Ollama: Weekly Recap - Infrastructure Modernization
Ollama completed a major architectural shift this week, removing CGO engines and standardizing on llama-server for all GGUF models. The team also addressed compatibility issues for newer model formats including Gemma 4.
Duration: PT2M19S
Transcript
Good morning. This is your Ollama weekly recap for May 25th through June 1st, 2026.
4 PRs merged, 4 additional commits this week.
This week marked a significant infrastructure milestone for Ollama with the completion of a major architectural modernization that will accelerate the project's ability to adopt new capabilities from upstream llama.cpp.
The headline change came through PR 16031, which removed the entire CGO-based inference engine in favor of using llama-server exclusively for GGUF-based models. This represents months of engineering work to eliminate the vendored GGML and llama.cpp backends, the CGO runner, and Go-based model implementations. The new architecture keeps safetensor-based models running on the MLX engine while standardizing everything else on llama-server built from upstream llama.cpp.
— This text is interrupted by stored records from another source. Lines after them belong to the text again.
DFT results

When the point defect Pb(In) (10-fold site) in RhIn5 (I4/mcm, tetragonal) (1 out of 20) is calculated with hybrid DFT (HSE06) (remark: doubtful), the density of states within about 0.4 eV of the Fermi level is 0.345 states/eV per atom.
When P substituting for Se in Pd3Tl2Se2 (R-3m) (1 in 8) is calculated with DFT (PBEsol), the substitution energy is 0.38 eV.
When Nb2RhCo2 (P4/mbm) is calculated with DFT (PBEsol) (remark: without LO-TO splitting), the highest zone-center phonon frequency is 325 cm⁻¹.
When the neutral point defect V(Mg) (site 1 of 2) in Ba2Mg2Sb3 (P-1, triclinic) (supercell size: 28 atoms) is calculated with DFT-LDA (remark: doubtful: the moment doesn't fit the electron count, so bands are partly filled on this k-mesh), the net spin moment of the cell is 0.847 μB and the largest spin moment on one atom is 0.249 μB.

Computed values

Compound & Symmetry & Case & Functional & Remark & Result \\
\hline
AuLa2LiO2Se2 & P-4m2 & (001)-plane biaxial strain: +0.8% & r2SCAN+D3(BJ)-ATM & - & volume 19.2 Å³ per atom \\
In4Al3P6As & Cm & on the lattice of In4Al3P6Sb & HISS+SOC & - & theoretical smallest direct gap 2.377 eV \\
CsInO2 & R-3m & - & AFQMC & - & cohesive energy 3.888 eV/atom \\
In3CdRh2 & Fmmm & - & mBEEF & - & theoretical band gap 0.00 eV \\
In2Ga2PAs3 & R3m & +3% biaxial strain in the (10-10) plane, other dimensions held & r2SCAN meta-GGA & - & energy relative to the unstrained cell 20.85 meV/atom; mean in-plane stress, positive in tension 4.156 GPa \\
K2MgGeTe4 & I-42m & - & PET-OMAD-S (machine-learned potential) & - & bulk modulus 19 GPa \\
CdZn2BeTe4 & P-42m & - & GGA-PBEsol & - & hole mass (harmonic mean over directions) 0.222 m_e; shear modulus (Hill average) 23.03 GPa; Young's modulus (Hill average) 59.88 GPa; elastic constant C11 71.15 GPa; elastic constant C12 40.03 GPa \\
ZnNi2V & P4/mmm & - & DFT-LDA & without LO-TO splitting & top optical phonon 318 cm⁻¹ \\
La3SbTe2 & Immm & - & DFT-LDA & - & density of states within about 0.2 eV of the Fermi level 0.592 states/eV per atom \\
wurtzite InSb & P6_3mc & sheared by +3% between the [0001] and [1-100] axes & r2SCAN meta-GGA & - & energy relative to the unstrained cell 1.680 meV/atom; shear stress 0.518 GPa \\
TiPtS3Se & P3m1 & - & optPBE-vdW & - & density of states within about 0.2 eV of the Fermi level 0.759 states/eV per atom; spin polarisation near the Fermi level 29.21 %; shear modulus (Hill average) 10.62 GPa; Young's modulus (Hill average) 29.21 GPa; elastic constant C11 96.49 GPa; elastic constant C12 44.17 GPa \\
InB2N2P & I-4m2 & - & r2SCAN meta-GGA & doubtful: the gap is so narrow that the bands may be inverted & mean electron mass 0.22 electron masses \\
ordered Ba0.5Ca0.5F2 & Cmc2_1 & - & HSE06 hybrid DFT & - & theoretical smallest direct gap 8.466 eV \\
Pt2Ti2GeSi & R3m & ε = -2.25% along [0001], all other strain components zero & GLLB-SC & - & theoretical band gap 1.34 eV \\
MnP & Cmcm & - & HSE06 hybrid DFT & - & density of states within about 0.2 eV of the Fermi level 0.273 states/eV per atom; mean Fermi velocity 2.194 10⁵ m/s \\
Zr5Ag & P4/mmm & - & PET-MAD-S 1.6 (machine-learned potential) & without LO-TO splitting & top optical phonon 166 cm⁻¹ \\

DFT results

Task: estimate the r2SCAN+rVV10 result for Cd<sub>3</sub>Zn<sub>2</sub>TeS<sub>4</sub> (space group Imm2, orthorhombic).
Answer: volume 24 Å3/atom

At the r2SCAN meta-GGA level, a substitutional Ba impurity at the K site (Ba_{K}) in cubic K2TaNbO6 (Fm-3m, #225) (site fraction 1/8) shows an a of 8.019 angstrom, an average nearest-neighbor distance at the 12-coordinate dopant site of 2.819 angstrom and an atomic volume change ΔΩ/Ω0 of 1.008 %.
At the PET-OMat-S (machine-learned potential) level, neutral antisite Pb on the I sublattice (Pb_{I}) (4-fold site) in tetragonal Li4PbSe2I2 (P4/mmm, #123) (pure-element reservoirs, 36-atom supercell) shows an E_f of 2.48 eV.
In experiments on GaSe (phase not stated), the electron affinity is 3.35 eV. According to r2SCAN+D3(BJ), a nanosheet of 4H-gallium(II) selenide (2-layer stack) has a CBM depth below vacuum of 3.64 eV.
According to DFT (PBE), a substitutional Cl impurity at the O site (Cl_{O}) in rock-salt magnesia (site fraction 1/27) (remark: doubtful) has a ΔE_sub of 7.01 eV.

## Rb2VF2Br4 (I4/mmm), (1 0 1) surface plane, 11.6-Å-thick slab
GGA-PBEsol results
surface energy: 0.06 J/m²

## CoNiCu3 (I4mm), (1 1 0) surface plane, 3.5-Å-thick slab
EAM (force field) results
surface energy: 1.76 J/m²

## Mo6IrPt (Pm-3), neutral iridium-on-platinum antisite (IrPt), supercell size: 32 atoms
r²SCAN results
density of states within about 0.4 eV of the Fermi level: 1.050 states/eV per atom

## MgAg2TiSe4 (I-4), (1 0 0) surface plane, 14.8-Å-thick slab
HISS results
electron affinity: 4.91 eV

## Ba2RhNi2 (R-3m)
r²SCAN results
density of states within about 0.2 eV of the Fermi level: 0.715 states/eV per atom

## ordered PbS0.25Se0.75 (Pmm2), neutral copper in an interstitial position (Cu(i)), supercell size: 32 atoms
HSE results
theoretical widest gap near the Fermi level: 0.484 eV
theoretical gap between filled and empty levels: 0.000 eV

## CoAl2Si2 (C2/m)
PET-OMat-S (machine-learned potential) results
shear modulus (Hill average): 49.51 GPa
Young's modulus (Hill average): 130.5 GPa
Poisson's ratio (Hill average): 0.317
longitudinal speed of sound in a polycrystal: 6.854 km/s
transverse speed of sound in a polycrystal: 3.545 km/s
elastic Debye temperature: 487.3 K

## SiSe2 (P21/c), S substituting for Se (site 3 of 4), 1 in 32
DD-r²SCANH results
theoretical widest gap near the Fermi level: 3.773 eV
theoretical gap between filled and empty levels: 3.773 eV
expt.: undoped SiSe2 (phase not stated): band gap = 2.4 eV

## LaZr2Ir2 (I4/mmm), neutral iridium interstitial (Ir(i)), 25-atom host supercell, chemical potentials taken from the elemental phases
PET-MAD-S 1.6 (machine-learned potential) results
formation energy: -0.76 eV

## Mg5Ni (P-62m), substitutional platinum impurity at the nickel site (PtNi), 1 of 6 replaced
GGA-PBEsol results
substitution energy: -1.96 eV

## Co2Pt3 (I4/mmm), (1 1 0) surface plane, 3.8-Å-thick slab
GGA-PBEsol results
density of states within about 0.2 eV of the Fermi level: 1.478 states/eV per atom
spin polarisation near the Fermi level: -55.22 %
largest spin moment on one atom: 2.080 μB

## ordered GeS0.25Se0.5Te0.25 (Pm)
HSE results
theoretical band gap: 1.27 eV

## LaIrCoO6 (P312), (11-20) surface, 10.1 Å film
r²SCAN results
remark: doubtful
surface energy: 1.26 J/m²

## PbTe2 (I4/mcm), (100) surface, 6.9 Å film
r²SCAN results
remark: doubtful
work function: 4.85 eV

## WNiAl (Cmmm), (0 1 0) surface plane, 14.7-Å-thick slab
GGA-PBEsol results
density of states within about 0.2 eV of the Fermi level: 0.932 states/eV per atom

## CoAuAgSn2 (P3m1), (11-20) surface plane, 6.5-Å-thick slab
r²SCAN results
density of states within about 0.2 eV of the Fermi level: 0.457 states/eV per atom
spin polarisation near the Fermi level: -11.77 %
largest spin moment on one atom: 1.575 μB

## Ti3Fe2Pd (P4/mmm)
GGA-PBEsol results
formation energy: -0.49 eV per atom

## Cs2Ga2As2O (C2/m)
LDA results
remark: doubtful: it includes the strain energy of another functional's geometry
formation energy: -0.92 eV per atom

## ScAsS (P4/nmm), (1 0 0) surface plane, 9.1-Å-thick slab
HISS results
remark: doubtful
work function: 5.29 eV

## Rb2CuTaSe4 (Fddd), (010) surface, 6.9 Å film
HISS results
ionization potential: 5.21 eV

## TaNb2Mo3 (Amm2), (010) surface, 9.6 Å film
HSE results
density of states within about 0.2 eV of the Fermi level: 0.743 states/eV per atom

## CrCo5As (P4/mmm), neutral Cr vacancy, 28-atom cell, from the pure elements
MS0 results
remark: doubtful: it includes the strain energy of another functional's geometry
formation energy: 2.91 eV

## PbMn2Br6 (C2/m), sheet, 1 layer
rVV10 results
ionization potential: 6.21 eV

## Sc4Ir2Rh (R-3m), (10-11) surface plane, 7.6-Å-thick slab
HSE results
density of states within about 0.2 eV of the Fermi level: 0.522 states/eV per atom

| Compound | Space group | Functional | Remark | Result |
|---|---|---|---|---|
| rubidium hydroxide | Cmcm | PBE | doubtful | hole mass (harmonic mean over directions) 2.103 m_e |
| Ni6GeSi | P4/mmm | PW91 | doubtful | density of states within about 0.2 eV of the Fermi level 0.481 states/eV per atom |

Calculated properties

At the rVV10 level, monoclinic Sn$_2$HfS$_4$Se$_2$ (C2/m, monoclinic) (remark: without LO-TO splitting) shows a highest zone-center phonon frequency of 301 cm⁻¹.

According to r2SCAN meta-GGA, orthorhombic TcBr$_3$ (Pmmn, orthorhombic) has a density of states within about 0.4 eV of the Fermi level of 0.860 states/eV per atom.

According to HSE06 hybrid DFT, the (1 0 0) facet of tetragonal Zn$_2$WTi$_5$ (I4/mmm, tetragonal) (11.3 Å thick layer) (remark: doubtful: it includes the strain energy of another functional's geometry) has a surface energy of 2.17 J/m².

According to DFT (PBEsol), the (0 0 1) facet of orthorhombic BiMnSe$_2$Br (Pnma, orthorhombic) (12.7 Å thick layer) (remark: not the ground state) has a largest spin moment on one atom of 4.299 μB.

With r²SCAN, we obtain for an O atom (bonded to 2 In and 2 Zn; 2.72 Å from the defect) at an O vacancy holding one H (charge +1; as H on metal; the missing O was bonded to 1 In and 2 Zn; nearest metals Zn at 1.8 Å, In at 2.2 Å, Zn at 2.3 Å, In at 2.8 Å and Ga at 3.1 Å) in a-InGaZnO₄ cooled at a rate of 270 × 10¹² K/s (remark: not checked against measurements; a learned potential made the glass; includes a lasting rearrangement of the glass; without the cell's charged background, about 0.2 eV higher per unit of positive charge; with the core hole its sign may differ) an initial-state O 1s binding-energy shift (relative to its element's mean in the defect-free film) of 0.32 eV and an initial-state O 1s binding-energy shift (relative to the same atom without the defect) of 0.58 eV.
Simulation summary

Task: estimate the r2SCAN result for La12MgNi6 (Im-3, #204).
Answer: Drude plasma energy ħΩ_p 2.26 eV, √⟨v_F²⟩ 2.41 ×10⁵ m/s and product of resistivity and mean free path 24.7 ×10⁻¹⁶ Ω m²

We ran DFT (r2SCAN) on ordered BaSb₀.₅As₁.₅P [P1] and found that its ΔEf is -0.74 eV per atom.
We ran DFT (PBEsol) on Ag₂La₆Zn [P3̄m1] and found that its ΔEf is -0.11 eV per atom.
As measured, Hf2Rh (Fd-3m) has a formation enthalpy of -201 kJ/mol (give or take 0.016). We ran r2SCAN+SOC on Ti2Ni-type Hf₂Rh (remark: doubtful: it includes the strain energy of another functional's geometry) and found that its ΔEf is -0.64 eV per atom.
We ran hybrid DFT (HSE06) on ordered CdSe₀.₅Te₀.₅ [I4̄2d] and found that its ΔEf is -0.66 eV per atom.
When Ge₄Pd₅Pt₄ [I4/m] is calculated with DFT (r2SCAN), the ΔEf is -0.42 eV per atom.
When Cd₂Hg₄S₅Se [P1] is calculated with BLYP+D3 (remark: doubtful: it includes the strain energy of another functional's geometry), the ΔEf is -0.63 eV per atom.
We ran optPBE-vdW on ordered Ba₀.₅Ca₀.₅IrO₄ [C2] and found that its ΔEf is -1.61 eV per atom.
When BrHK₂S [P2₁/m] is calculated with DFT (r2SCAN), the ΔEf is -1.38 eV per atom.
We ran DFT (PBEsol) on Al₂AsGa₃InP₃Sb₂ [P1] and found that its ΔEf is -0.23 eV per atom.
We ran OFR2 on ordered Pb₂SnTe₂.₅Se₀.₅ [C2/m] (remark: doubtful: it includes the strain energy of another functional's geometry) and found that its ΔEf is -0.41 eV per atom.
When LaLu3O6 [Cm] is calculated with r2SCAN+D4, the ΔEf is -3.80 eV per atom.
When Ba2MgCd [P4/mmm] is calculated with DFT (LDA) (remark: doubtful: it includes the strain energy of another functional's geometry), the ΔEf is -0.19 eV per atom.
We ran hybrid DFT (HSE06) on MoTa₈ [I4/mmm] (remark: doubtful: it includes the strain energy of another functional's geometry) and found that its ΔEf is -0.05 eV per atom.
We ran hybrid DFT (HSE06) on AgAsPbS₃ [P2₁/c] and found that its ΔEf is -0.32 eV per atom.
When Ag₄MgNi₂Pd₂ [Immm] is calculated with SevenNet-l3i5 (machine-learned potential), the ΔEf is 0.00 eV per atom.
When MnO₄Ti [P2/c] is calculated with r2SCAN+rVV10 (remark: not the ground state), the ΔEf is -2.71 eV per atom.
Calculated properties

an O vacancy with added NH near the interface of amorphous SiO2 on amorphous InGaZnO4 (model 2), 1.3 Å into the amorphous InGaZnO4 from interface 2 by HSE06 hybrid DFT (remark: one site in one model; the passivant doesn't stay bonded at the defect; includes a wider rearrangement of the stack; an unsure charge correction; its depth differs with its charge; this method missed its lab check) => transition level above valence band of amorphous InGaZnO4 (+4/+2) 1.37 eV
an O vacancy with added Se near the interface of amorphous Al2O3 on amorphous InGaZnO4, 0.6 Å into the amorphous Al2O3 from interface 1 by HSE06 hybrid DFT (remark: one site in one model; includes a wider rearrangement of the stack; this method missed its lab check) => transition level above valence band of amorphous InGaZnO4 (+2/0) 2.26 eV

For developers, this change means faster access to new llama.cpp features and fixes, but it does require recent AMD driver versions supporting ROCm version 7 on Windows systems. The architectural shift also brought significant build system improvements, with better developer experience through revised CMake configuration and enhanced GPU discovery capabilities.
Model compatibility received focused attention this week. PR 16367 added proper handling for Gemma 4 and LFM2 models' beginning-of-sequence token overrides in the llama server. Meanwhile, PR 16362 delivered improvements to the laguna parser and renderer system. These changes ensure newer model formats work correctly within the updated infrastructure.
The week also included essential maintenance work. PR 16355 fixed a development mode search path issue introduced during the llama-server transition, where MLX library resolution wasn't updated to match the new superbuild structure.
Looking ahead, developers can expect more rapid integration of upstream llama.cpp improvements thanks to the simplified architecture. The infrastructure changes also position Ollama to better handle the growing variety of model formats being released by the community.
That's your Ollama recap for this week.